I was working with a senior leader the other day who had lead many a company, but when I asked about leadership skills, they kept saying they empowered people but couldn’t explain what they did to empower people.

When we hit this roadblock, we went through a thought exercise to breakdown ways this leader actully empowered people.

If you are a good leader, you empower people but you may not have taken the time to think through exactly how you do that. In preparing for interviews, you need to be able to do that.

Empowering Leaders

  1. Set Strategy

  2. Assist in Goal Setting

  3. Guided Self-Discovery

  4. Feedback

Set Strategy

When we determine what we do or don’t do, we set a strategy. This topic is worth its own post (or 10). For the moment, know that leaders set a strategy that a team can work within. A good strategy will set boundaries and barriers within which their team can work.

Assist in Goal Setting

Goal setting can be overwhelming for many PMs. A good leader helps set goals through example. A good leader should do three things to help with goal setting:

  • Set a goal you want to reach and show your team how it is done.

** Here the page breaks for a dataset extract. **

First-principles data

LDA predicts that gallium nitride in No. 194 has an energy relative to the wurtzite structure of 594.4 meV/atom.

Stillinger-Weber (force field) gives zinc-blende cadmium sulfide in No. 216 an energy relative to the wurtzite structure of 0.00 meV/atom.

  • Assist your team in writing the goal through brainstorming and feedback, not dictation.

  • Start Simple, it is okay to let your team fail a little. Start with a simple goal quarter-over-quarter and let them see and reflect on how the goal was accomplished or missed.

Guided Self-Discovery

My ski coaches love to tell me they don’t coach, they provide moments of guided self-discovery. I love that approach. In the case of empowering teams, guiding discovery is one of the most powerful things a leader can do. It can take many forms:

  • Give stretch assignments

  • Putting them in the right rooms at the right times

  • Giving them exposure to places they can fail fast and learn

  • The list goes on…

Feedback

It is important to believe in supportive and constructive feedback. Giving feedback early and often in a safe space is crucial to empowering your teams. An obscene number of managers hold most feedback until it is too late. You need to ask your team members how and when they prefer to receive feedback. Some people like it in real (or near-real time). Others only like feedback at the beginning or end of a day as they know how much they might overthink it. You can show you are open to feedback and self-reflection by sharing your Read Me document.